▸ YOUR INSTRUCTIONS:
Report every line of the material that contains the string "spin".

▸ GIVEN RECORDS:
Relaxed structures: CeNiSi

In CeNiSi, every Ce atom was replaced by Sm or Lu. Each began in the structure of CeNiSi, and the atoms and the lattice relaxed within its symmetry.

CeNiSi (I41md), relaxed in PBEsol:
{"group": "I4_1md", "cell": {"a": 3.955, "c": 13.938}, "sites": [["Ce", "4a", 0, 0, 0.0017], ["Ni", "4a", 0, 0, 0.5859], ["Si", "4a", 0, 0, 0.4194]]}

CeNiSi (I41md), relaxed in r2SCAN:
{"group": "I4_1md", "cell": {"a": 4.009, "c": 13.944}, "sites": [["Ce", "4a", 0, 0, 0.0008], ["Ni", "4a", 0, 0, 0.5871], ["Si", "4a", 0, 0, 0.4191]]}

CeNiSi (I41md), relaxed in HISS:
{"group": "I4_1md", "cell": {"a": 3.93, "c": 13.957}, "sites": [["Ce", "4a", 0, 0, 0.002], ["Ni", "4a", 0, 0, 0.5861], ["Si", "4a", 0, 0, 0.4188]]}

CeNiSi (I41md), relaxed in HSE06:
{"group": "I4_1md", "cell": {"a": 3.944, "c": 14.0}, "sites": [["Ce", "4a", 0, 0, 0.002], ["Ni", "4a", 0, 0, 0.586], ["Si", "4a", 0, 0, 0.4189]]}

SmNiSi (I41md), spin-polarized, relaxed in r2SCAN:
{"group": "I4_1md", "cell": {"a": 4.113, "c": 13.719}, "sites": [["Ni", "4a", 0, 0, 0.5877], ["Si", "4a", 0, 0, 0.4188], ["Sm", "4a", 0, 0, 0.0005]]}

SmNiSi (I41md), spin-polarized, relaxed in HISS:
{"group": "I4_1md", "cell": {"a": 4.047, "c": 13.711}, "sites": [["Ni", "4a", 0, 0, 0.5879], ["Si", "4a", 0, 0, 0.419], ["Sm", "4a", 0, 0, 0.0001]]}

LuNiSi (I41md), relaxed in r2SCAN:
{"group": "I4_1md", "cell": {"a": 3.908, "c": 13.383}, "sites": [["Lu", "4a", 0, 0, 0.0011], ["Ni", "4a", 0, 0, 0.5871], ["Si", "4a", 0, 0, 0.4189]]}

LuNiSi (I41md), relaxed in HISS:
{"group": "I4_1md", "cell": {"a": 3.928, "c": 13.305}, "sites": [["Lu", "4a", 0, 0, 0.0006], ["Ni", "4a", 0, 0, 0.5877], ["Si", "4a", 0, 0, 0.4187]]}

LuNiSi (I41md), relaxed in HSE06:
{"group": "I4_1md", "cell": {"a": 3.935, "c": 13.365}, "sites": [["Lu", "4a", 0, 0, 0.0007], ["Ni", "4a", 0, 0, 0.5876], ["Si", "4a", 0, 0, 0.4187]]}

LuNiSi (I41md), held on the lattice of CeNiSi, relaxed in PBEsol:
{"group": "I4_1md", "cell": {"a": 3.955, "c": 13.938}, "sites": [["Lu", "4a", 0, 0, 0.0018], ["Ni", "4a", 0, 0, 0.5858], ["Si", "4a", 0, 0, 0.4194]]}

LuNiSi (I41md), held on the lattice of CeNiSi, relaxed in r2SCAN:
{"group": "I4_1md", "cell": {"a": 4.009, "c": 13.944}, "sites": [["Lu", "4a", 0, 0, 0.0014], ["Ni", "4a", 0, 0, 0.5864], ["Si", "4a", 0, 0, 0.4191]]}

LuNiSi (I41md), held on the lattice of CeNiSi, relaxed in HISS:
{"group": "I4_1md", "cell": {"a": 3.932, "c": 13.949}, "sites": [["Lu", "4a", 0, 0, 0.0023], ["Ni", "4a", 0, 0, 0.5854], ["Si", "4a", 0, 0, 0.4194]]}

▸ ANSWER TO THE EXERCISE:
SmNiSi (I41md), spin-polarized, relaxed in r2SCAN:
SmNiSi (I41md), spin-polarized, relaxed in HISS:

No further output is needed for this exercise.